Tomorrowland is aggressively and refreshingly optimistic, though its narrative is actually built on the other side of the same coin it's ostensibly criticizing - the equally persistent trend of overtly rosy, nostalgic, romanticized views of past eras that conveniently wipe away all their ugliness. The film inherits its sense of optimism from the 1964 World's Fair, which is where we begin as a bright-eyed young kid named Frank Walker (Thomas Robinson) brings along his not-quite-functional jet-pack prototype to show off. There, he meets his future nemesis, Nix (Hugh Laurie), and most importantly, Nix's daughter Athena (Raffey Cassidy), who takes a liking to Frank and secretly lets him in on the secret of Tomorrowland, a seemingly magical place where technology and innovation have advanced beyond Frank's wildest dreams.

Fast-forward 50 years and Frank (George Clooney) has been exiled from Tomorrowland for mysterious reasons he finds too painful to discuss, but is forced into facing his old demons when Casey shows up at his door with a Tomorrowland pin demanding an explanation.

This is all, at least in theory, a pretty terrific setup, and the optimism at the heart of it calls to mind last year's Interstellar, which held a similar point of view.
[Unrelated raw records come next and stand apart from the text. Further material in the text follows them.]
Relaxed structures: BaPbWO6

Hydrostatic pressure was applied to BaPbWO6. The atoms and the lattice relaxed at each pressure.

BaPbWO6 (P312), at 2 GPa, relaxed in r2SCAN:
{"group": "P312", "cell": {"a": 5.521, "c": 5.47}, "sites": [["Ba", "1a", 0, 0, 0], ["O", "6l", 0.4077, 0.0312, 0.2942], ["Pb", "1d", "1/3", "2/3", 0.5], ["W", "1f", "2/3", "1/3", 0.5]]}

BaPbWO6 (P312), at 2 GPa, relaxed in PBEsol:
{"group": "P312", "cell": {"a": 5.515, "c": 5.415}, "sites": [["Ba", "1a", 0, 0, 0], ["O", "6l", 0.4061, 0.0321, 0.2915], ["Pb", "1d", "1/3", "2/3", 0.5], ["W", "1f", "2/3", "1/3", 0.5]]}

BaPbWO6 (P312), at 4 GPa, relaxed in r2SCAN:
{"group": "P312", "cell": {"a": 5.507, "c": 5.359}, "sites": [["Ba", "1a", 0, 0, 0], ["O", "6l", 0.4087, 0.0308, 0.2899], ["Pb", "1d", "1/3", "2/3", 0.5], ["W", "1f", "2/3", "1/3", 0.5]]}

BaPbWO6 (P312), at 4 GPa, relaxed in PBEsol:
{"group": "P312", "cell": {"a": 5.501, "c": 5.303}, "sites": [["Ba", "1a", 0, 0, 0], ["O", "6l", 0.4071, 0.0315, 0.2871], ["Pb", "1d", "1/3", "2/3", 0.5], ["W", "1f", "2/3", "1/3", 0.5]]}

BaPbWO6 (P312), at 6 GPa, relaxed in r2SCAN:
{"group": "P312", "cell": {"a": 5.496, "c": 5.256}, "sites": [["Ba", "1a", 0, 0, 0], ["O", "6l", 0.4098, 0.0303, 0.2858], ["Pb", "1d", "1/3", "2/3", 0.5], ["W", "1f", "2/3", "1/3", 0.5]]}

BaPbWO6 (P312), at 6 GPa, relaxed in PBEsol:
{"group": "P312", "cell": {"a": 5.49, "c": 5.196}, "sites": [["Ba", "1a", 0, 0, 0], ["O", "6l", 0.4084, 0.0311, 0.2827], ["Pb", "1d", "1/3", "2/3", 0.5], ["W", "1f", "2/3", "1/3", 0.5]]}

Relaxed structures from a DFT study of the Σ3 (110) twist grain boundary in CsCl-type RuAl

They can include metastable forms and reference structures, such as a clean host or a free molecule. Learned potentials proposed many of the starting structures, and made any amorphous part.

One form of the boundary (39 Al and 39 Ru atoms), relaxed in r2SCAN:
78
Lattice="7.3069 0 -0.0001 0 5.1668 0.0013 -3.6572 1.7015 27.6912" pbc="T T T"
Al 0 0 0
Al 4.877 1.72 0.008
Ru 0 2.583 0
Ru 4.874 4.306 0.004
Ru 6.1 0.844 2.109
Al 1.218 1.722 2.118
Ru 3.642 2.6 2.102
Al 6.103 3.423 2.105
Ru 1.218 4.305 2.12
Al 3.639 5.187 2.099
Ru 2.435 0.874 4.247
Al 4.869 1.724 4.157
Ru 0.001 2.567 4.247
Al 2.429 3.454 4.241
Ru 4.87 4.307 4.169
Al 0.008 5.154 4.243
Al 6.065 3.471 6.233
Al 3.676 5.142 6.235
Ru 6.047 0.868 6.354
Al 1.218 1.72 6.35
Ru 3.695 2.578 6.356
Ru 1.219 4.303 6.467
Ru 4.87 4.299 8.434
Ru 0.041 0.858 8.543
Al 4.872 1.715 8.549
Ru 2.396 2.567 8.545
Al 0.025 3.461 8.666
Al 2.411 5.129 8.67
Ru -1.219 2.562 10.65
Ru 3.652 0.87 10.655
Al 1.216 1.714 10.744
Al 3.659 3.449 10.66
Ru 1.217 4.297 10.736
Al -1.226 5.149 10.653
Ru -0.017 0.83 12.79
Al 4.874 1.725 12.781
Ru 2.444 2.594 12.795
Al -0.021 3.407 12.8
Ru 4.873 4.306 12.773
Al 2.448 5.181 12.807
Al 1.201 1.695 14.884
Ru -1.224 2.569 14.918
Al 3.671 3.469 14.89
Ru 1.205 4.282 14.895
Al -1.224 5.15 14.91
Ru 3.666 6.045 14.901
Al 2.433 5.161 16.946
Al 4.875 1.726 17.037
Ru 2.433 2.578 16.955
Al -0.01 3.427 17.031
Ru 4.869 4.314 17.041
Ru -0.003 6.006 17.036
Al 1.238 1.746 19.021
Al 3.624 3.414 19.025
Ru 1.254 4.308 19.146
Al -1.222 5.161 19.141
Ru 3.608 6.018 19.147
Ru -1.221 2.577 19.257
Ru 2.431 2.572 21.224
Ru -0.045 4.298 21.334
Al 2.432 5.155 21.34
Ru -2.398 6.008 21.336
Al -0.027 1.733 21.455
Al -2.416 3.404 21.457
Al 3.641 1.721 23.448
Ru 3.648 4.308 23.443
Ru 1.215 6.001 23.444
Ru -1.221 2.569 23.522
Al 1.22 3.422 23.45
Al -1.22 5.151 23.533
Al 0.01 1.688 25.591
Ru 2.432 2.57 25.571
Al -2.453 3.452 25.586
Ru 0.007 4.275 25.588
Al 2.431 5.154 25.573
Ru -2.451 6.032 25.581
Ru -1.225 2.569 27.686
Al -1.227 5.155 27.683

One form of the boundary (36 Al and 36 Ru atoms), relaxed in r2SCAN:
72
Lattice="7.3069 0 -0.0003 0 5.1668 -0.0011 2.4382 -1.735 25.5802" pbc="T T T"
Al 4.277 0.841 1.039
Al 1.808 2.614 1.045
Ru 4.273 3.428 1.05
Ru 1.812 0.024 1.055
Ru 6.702 1.715 1.072
Al 6.703 4.296 1.064
Ru 3.045 1.724 3.11
Al 3.045 4.307 3.101
Ru 5.482 -0.016 3.19
Al 0.603 0.871 3.191
Al 5.488 2.572 3.185
Ru 0.609 3.459 3.195
Al 4.239 0.89 5.174
Al 1.855 2.56 5.18
Ru 1.87 -0.003 5.302
Ru 4.225 3.453 5.3
Al 6.7 4.305 5.297
Ru 6.7 1.721 5.412
Ru 3.047 1.714 7.378
Ru 7.876 -0.016 7.492
Ru 5.522 3.439 7.49
Al 3.046 4.297 7.495
Al 5.504 0.873 7.608
Al 7.896 2.549 7.61
Ru 4.263 -0.024 9.599
Al 1.835 0.863 9.604
Al 4.257 2.563 9.605
Ru 1.829 3.45 9.599
Ru 6.699 1.712 9.67
Al 6.699 4.295 9.685
Ru 7.926 0.001 11.736
Al 5.474 0.841 11.743
Ru 3.045 1.713 11.722
Al 7.924 2.585 11.743
Ru 5.472 3.425 11.736
Al 3.045 4.296 11.732
Al 6.699 -0.87 13.848
Ru 4.272 0.001 13.844
Al 1.82 0.841 13.837
Al 4.27 2.585 13.837
Ru 1.819 3.425 13.844
Ru 6.699 1.713 13.858
Al 3.045 -0.869 15.895
Ru 3.045 1.714 15.91
Ru 7.915 -0.024 15.981
Al 5.487 0.863 15.975
Al 7.909 2.563 15.975
Ru 5.481 3.45 15.98
Al 1.849 0.878 17.97
Al 4.241 2.553 17.972
Al 6.698 -0.871 18.085
Ru 4.222 -0.012 18.09
Ru 1.868 3.442 18.088
Ru 6.697 1.712 18.202
Ru 3.045 1.705 20.168
Al 3.044 -0.878 20.283
Ru 5.519 -0.027 20.28
Ru 7.874 3.429 20.278
Al 7.889 0.866 20.4
Al 5.505 2.536 20.406
Ru 9.135 -0.033 22.385
Al 4.256 0.854 22.394
Al 9.141 2.555 22.389
Ru 4.262 3.442 22.39
Al 6.7 -0.881 22.479
Ru 6.699 1.703 22.47
Al 3.041 -0.87 24.515
Ru 5.471 -0.002 24.53
Al 7.937 0.812 24.535
Ru 3.042 1.711 24.508
Al 5.467 2.586 24.541
Ru 7.932 3.402 24.525

Relaxed structures: HfNbCSn

In HfNbCSn, every Sn atom was replaced by Si, Ge, Sb or Pb. Each began in the structure of HfNbCSn, and the atoms and the lattice relaxed within its symmetry.

HfNbCSn (P-3m1), relaxed in PBEsol (GPAW):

But the more Tomorrowland reveals and uncovers, the less there really is to see. By the time the credits rolled, I was surprised at just how thin, and how flimsily thought-out, the movie was. Even when we're immersed in the sci-fi wizardry of Tomorrowland itself, I was struck with the sense that this should be way cooler, way more interesting, than it actually was. The expertly rendered special effects and sparkling, almost heavenly design carried little weight. For a film trying to recapture a sense of wonder, all it really gives us is another version of the CGI-driven utopia we've seen a thousand times before.

Worse yet, when it comes down to explaining what this has all been about - the conflict between Frank and Nix, and how Casey and Athena figure into it - the film has astoundingly lightweight (and talky) explanations that lead to silly hand-to-hand combat scenes and action sequences that get us from one place to the next but accomplish little else. Bird is one of my favorite working directors and is particularly adept at action, but here he seems overwhelmed by the spectacle. Or maybe it's the ideas themselves that seem overwhelmed. Tomorrowland is not a terrible movie by any means, but for the sweeping statement it's trying to make - about sociopolitical problems, about American optimism and ingenuity, about thinking big - it offers rather small thinking as an antidote.